The authors extended their research to ultra-cold superhydrophobic surfaces, and found that at modest supercooling, droplets retain the familiar spread–retract–rebound sequence characteristic of superhydrophobic substrates. However, as surface temperatures decrease further, a thin ice rim forms at the droplet periphery during retraction. This rim acts as a mechanical constraint, fundamentally modifying the energy redistribution within the droplet. Under certain conditions, the frozen base induces droplet breakup at impact velocities well below those required on room-temperature surfaces. They also performed parametric studies which demonstrated that maximum spreading is relatively insensitive to surface temperature, remaining primarily governed by inertial and capillary forces. In contrast, retraction dynamics and contact time exhibit strong thermal dependence once freezing becomes appreciable. Increasing Weber number enhances spreading but also accelerates heat transfer at the interface, and lead to earlier freezing onset in ultra-cold regimes. Moreover, they conducted spatially averaged heat flux analyses which further clarified how thermal gradients evolve during impact, and showed distinct signatures associated with rim formation and bottom-up solidification.

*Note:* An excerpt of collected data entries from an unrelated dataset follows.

According to r2SCAN + SOC, positive charge carriers (holes) in InO9P3 (#9) (remark: The holes are so heavy that they may hop rather than move in bands, which the calculation assumes) has a thermopower at 600 K for a doping level of 1e+18 cm⁻³ of 800 μV K⁻¹, a thermopower at 600 K for a doping level of 1e+19 cm⁻³ of 602 μV K⁻¹, a thermopower at 600 K for a doping level of 1e+20 cm⁻³ of 404 μV K⁻¹ and a thermopower at 600 K for a doping level of 1e+21 cm⁻³ of 207 μV K⁻¹.
According to r2SCAN+U, Ba4NiO8Sb (#65) (at 600 K) has an a-axis lattice thermal conductivity of 2.6 W/m-K, a lattice contribution to the b-axis thermal conductivity of 2.0 W/m-K and a phonon thermal conductivity parallel to c of 2.7 W/m-K.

{"compound": "Ga3AlO6", "space_group": "Cm", "system": "neutral O vacancy (site 4 of 6), 30-atom cell", "method": "PBE0@PBE", "calculated widest gap near the Fermi level [eV]": 3.820, "calculated gap between filled and empty levels [eV]": 3.820, "measured": "Al0.5Ga1.5O3 (alloy, monoclinic beta, C2/m): band gap = 5.15 eV (film, XPS energy loss onset)"}
{"compound": "rhombohedral LaYGeI₂", "space_group": "R3m", "system": "sheet, 1-layer-thick film", "method": "MACE-MPA-0+D3(BJ) (machine-learned potential)", "formation energy [eV per atom]": -1.41}
{"compound": "hexagonal NbSSe", "space_group": "P6₃mc", "system": "sheet, 1-layer-thick film", "method": "MS2", "density of states within about 0.2 eV of the Fermi level [states/eV per atom]": 0.882}
{"compound": "hexagonal Re₂C", "space_group": "P6₃/mmc", "system": "neutral V_{C}, 24-atom cell, C-rich growth conditions", "method": "PBEsol", "formation energy [eV]": 1.81}
{"compound": "PdAsSe", "space_group": "P213", "system": "(110) surface, 4.3 Å film", "method": "r2SCAN", "surface energy [J/m²]": 0.72}
{"compound": "orthorhombic Ca₂AgGe(0 1 0) slab", "space_group": "Amm2", "system": "film thickness 7.7 Å", "method": "PBEsol", "mean distance to the nearest neighbour [Å]": 2.812, "distance between the film's outermost nuclei [Å]": 5.997, "shortest distance between two atoms [Å]": 2.499}
{"compound": "GeSiO4", "space_group": "P21/c", "system": "neutral O vacancy (next to 1 Ge and 2 Si), 36-atom cell, from the pure elements", "method": "PBEsol", "formation energy [eV]": 5.37}
{"compound": "B2 cobalt aluminide(1 1 0) slab", "space_group": "Pm3̄m", "system": "film thickness 6.0 Å", "method": "PBEsol", "mean distance to the nearest neighbour [Å]": 2.415, "distance between the film's outermost nuclei [Å]": 4.147, "shortest distance between two atoms [Å]": 2.382}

First-principles data

DFT (r2SCAN) gives U3Fe2Si7 (space group Cmmm) a C_abs/V of a small sphere in water (400–700 nm) of 12 μm²/μm³ and a C_abs/V of a small sphere in water (700–1350 nm) of 3.9 μm²/μm³.

DFT (r2SCAN) predicts that AlOsO4 (space group I4_1md) has a maximum integrated spin magnetization within an atomic sphere of 1.20 μ_B, an avg. spin splitting (VBM − 1 eV to VBM) of 0.206 eV, a mean spin splitting ⟨ΔEs⟩ of the empty bands (lowest 1 eV) of 0.12 eV and an energy of the lowest competing magnetic order relative to the lowest altermagnetic order of 36 meV per magnetic atom.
1. RhBi2 [P21/c]: r²SCAN+rVV10 mass per unit volume 11.81 g/cm³, formation energy with respect to competing phases -50 meV per atom, cohesion energy 3.87 eV atom⁻¹, D(E$_F$) 0.16 per eV per atom [measured: density = 11.86 g/cm³ (arsenopyrite, 298 K)]
2. monoclinic KWO$_6$N [P2$_1$, #4], treated as non-magnetic: r²SCAN+rVV10 mass per unit volume 4.56 g/cm³, cohesion energy 5.06 eV atom⁻¹
3. monoclinic AlGaBN$_3$ [P2$_1$, #4]: r2SCAN mass per unit volume 4.15 g/cm³, formation energy with respect to competing phases 64 meV per atom, cohesion energy 5.66 eV atom⁻¹
4. NiScRhO5 [P3c1]: r²SCAN+U mass per unit volume 5.66 g/cm³, formation energy with respect to competing phases 131 meV per atom, D(E$_F$) 0.31 per eV per atom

1. Y4Ag3Zn (Pmm2): r²SCAN electrons per atom (filled shells, Y 4d) 2.2, band centre from the Fermi level (filled shells, Y 4d) -1.67 eV, electrons per atom (filled shells, Ag 4d) 9.7, band centre from the Fermi level (filled shells, Ag 4d) -5.41 eV, electrons per atom (filled shells, Zn 3d) 9.9, band centre from the Fermi level (filled shells, Zn 3d) -7.26 eV
2. AuZnAl (Fddd): r²SCAN electrons per atom (filled shells, Au 5d) 9.6, band centre from the Fermi level (filled shells, Au 5d) -5.77 eV, electrons per atom (filled shells, Zn 3d) 10, band centre from the Fermi level (filled shells, Zn 3d) -7.45 eV, electrons per atom (filled shells, Al 3p) 2.5, band centre from the Fermi level (filled shells, Al 3p) -3.69 eV
3. LaMgPtAl (Amm2): r²SCAN electrons per atom (filled shells, La 5d) 2.4, band centre from the Fermi level (filled shells, La 5d) -2.44 eV, electrons per atom (filled shells, La 4f) 0.2, band centre from the Fermi level (filled shells, La 4f) -1.95 eV, electrons per atom (filled shells, Pt 5d) 9.1, band centre from the Fermi level (filled shells, Pt 5d) -3.88 eV
4. La6Ti2O5S8 (P21/m): r²SCAN electrons per atom (filled shells, O 2p) 4.8, band centre from the valence band top (filled shells, O 2p) -3.66 eV, electrons per atom (filled shells, S 3p) 4.6, band centre from the valence band top (filled shells, S 3p) -1.66 eV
Simulation summary

compound, functional, result
Σ5 (210) boundary in copper, "r2SCAN (VASP, on a learned potential's structure, cutoff ev: 450, mesh ang: 45)", grain boundary energy 1.007 J/m²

The combined contributions of these two studies demonstrate their successful unification of droplet impact hydrodynamics with realistic freezing physics under conditions that challenge both experiment and computation for the first time in LB framework. Indeed, the authors move lattice Boltzmann modeling closer to genuine predictive utility for icing phenomena by demonstrating stable, three-dimensional simulations at large density ratios. Additionally, the work clarifies that freezing actively restructures the pathways through which kinetic and surface energies are redistributed and the emergence of ice rims, contact line pinning, and bottom-up solidification introduces new regimes of behavior that cannot be inferred from room-temperature impact dynamics alone. These findings are especially relevant for the design of anti-icing strategies, where surface coatings or textures are often optimized based on assumptions drawn from non-freezing conditions.

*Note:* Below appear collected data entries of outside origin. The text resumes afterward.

Simulation summary

| formula | space group | case | functional | remark | result |
|---|---|---|---|---|---|
| Cu4Ag3(110) surface | I4/mmm | - | DFT (r2SCAN) | - | WF 4.41 eV |
| Sc8Ti9RhB36 | R-3m | - | DFT (r2SCAN) | - | net magnetic moment μ 0.00 μ_B/atom |
| Pd5Sn7 | C2 | - | DFT (r2SCAN) | - | formation enthalpy -0.38 eV atom⁻¹ |
| Ba3Si4P6 | P2_1/m | - | DFT (r2SCAN) | - | crystal density 3.73 g/cm^3; decomposition energy ΔE_d (compound minus competing phases) -1 meV per atom; atomisation energy per atom 4.29 eV atom⁻¹ |
| Hg3CdTe4 | P-43m | interstitial C atom | r2SCAN+rVV10 | with the framework broken | binding energy E_b of one inserted C atom -4.82 eV |
| indium sesquiselenide | P-3m1 | - | r2SCAN+rVV10 | - | work function difference ΔΦ between the two faces of a free-standing layer 0.00 eV |
| cubic perovskite strontium ferrate(IV) | - | (110) surface | DFT (r2SCAN) | - | WF 5.77 eV |
| α-MoO3 | Pnma | - | G0W0@r2SCAN | - | calculated difference between the direct and fundamental G0W0 band gaps without excitonic effects 0.98 eV |
| MnGa2(111) surface | P4/mmm | - | DFT (r2SCAN) | - | E_surf 1.31 J m-2 |
| B2 TiCo(110) surface | - | - | RPBE | on (110), next to Co and Ti | dissociative chemisorption energy of H2O with fragments on neighbouring sites at the RPBE level -2.12 eV |
| AgGaGeSe4 | I-4 | - | r2SCAN+rVV10 | - | lowest E_f (antisite pair) 0.35 eV |
| GdNi(SO4)(OH)3 | Pnma | - | r2SCAN+U | the magnetic order is undecided | net magnetic moment μ 0.00 μ_B/atom |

- CoIn2Sn (P42/mnm): r²SCAN volume 21.2 Å3/atom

{"compound": "SnZn4O5", "space_group": "Pm", "method": "r2SCAN+rVV10", "magnetic moment [Bohr magnetons per atom]": 0.00}
{"compound": "Ge3SiTe5", "space_group": "P2_1/c", "method": "r²SCAN", "magnetic moment [Bohr magnetons per atom]": 0.00}
{"compound": "NaSrBe2Ni6ScAl13O36", "space_group": "Pm", "method": "r²SCAN", "remark": "the magnetic order is undecided", "magnetic moment [Bohr magnetons per atom]": 0.05}
{"compound": "PdCoS2", "space_group": "Pmmm", "method": "r²SCAN", "magnetic moment [Bohr magnetons per atom]": 0.00}
{"compound": "IrFe3O6", "space_group": "Ia-3", "method": "r²SCAN", "magnetic moment [Bohr magnetons per atom]": 0.00}
{"compound": "Ga2Mg2O3", "space_group": "P2/m", "method": "r²SCAN", "magnetic moment [Bohr magnetons per atom]": 0.00}
{"compound": "ZnPdP2", "space_group": "Pca2_1", "method": "r²SCAN", "magnetic moment [Bohr magnetons per atom]": 0.00}
{"compound": "Li2MnSn2Ta4S9", "space_group": "R3m", "method": "r2SCAN+rVV10", "magnetic moment [Bohr magnetons per atom]": 0.00}
{"compound": "Y2NbS5", "space_group": "P1", "method": "r2SCAN+rVV10", "remark": "the magnetic order is undecided", "magnetic moment [Bohr magnetons per atom]": 0.01}
{"compound": "ScY3Si3", "space_group": "Pnma", "method": "r²SCAN", "remark": "the magnetic order is undecided", "magnetic moment [Bohr magnetons per atom]": 0.18}
{"compound": "FeAl2Ge", "space_group": "Pna21", "method": "r²SCAN", "magnetic moment [Bohr magnetons per atom]": 0.00}
{"compound": "Zn2CO3S", "space_group": "Pmma", "method": "r2SCAN+rVV10", "magnetic moment [Bohr magnetons per atom]": 0.00}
Formula  System  Method  Result
gaseous TaF4(NHMe)  -  PBE0-D3(BJ)  shortest Ta-F distance (centre to ligand) 1.863 Å; longest Ta-F distance (centre to ligand) 1.879 Å; Ta-N distance (centre to ligand) 1.937 Å; intrinsic atomic orbital charge on the central Ta 2.11 e; Bader charge on the central Ta 3.12 e
gaseous TaF5(NH2Me)  -  PBE0-D3(BJ)  shortest Ta-F distance (centre to ligand) 1.853 Å; longest Ta-F distance (centre to ligand) 1.881 Å; Ta-N distance (centre to ligand) 2.311 Å; intrinsic atomic orbital charge on the central Ta 2.20 e; Bader charge on the central Ta 3.26 e
gaseous TaF5(NMe3)⁺  doublet, in loosely held pieces, cation of: pentafluoro(trimethylamine)tantalum  ωB97X-D3(BJ)  shortest Ta-F distance 1.841 Å; Ta-N distance 4.690 Å
gaseous TaF5(NCMe)⁺  doublet, rearranged, cation of: (acetonitrile)pentafluorotantalum  ωB97X-D3(BJ)  shortest Ta-F distance 1.809 Å; Ta-N distance 3.263 Å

Practically, the findings suggest that superhydrophobicity alone is insufficient to guarantee droplet rebound under extreme cold. Even highly repellent surfaces can lose their effectiveness once freezing intervenes on timescales comparable to retraction. This realization has direct implications for aerospace and energy applications, where surfaces are routinely exposed to ultra-cold environments. Together, the two studies establish an effective coherent numerical framework for examining impact-freezing phenomena across thermal and wettability extremes. Furthermore, this integrated body of work of Dr. Yunjie Xu et al sets the stage for future investigations into surface patterning, inclined geometries, and transient thermal fields and enables systematic exploration of design variables that would be prohibitively difficult to isolate experimentally by establishing a validated numerical foundation.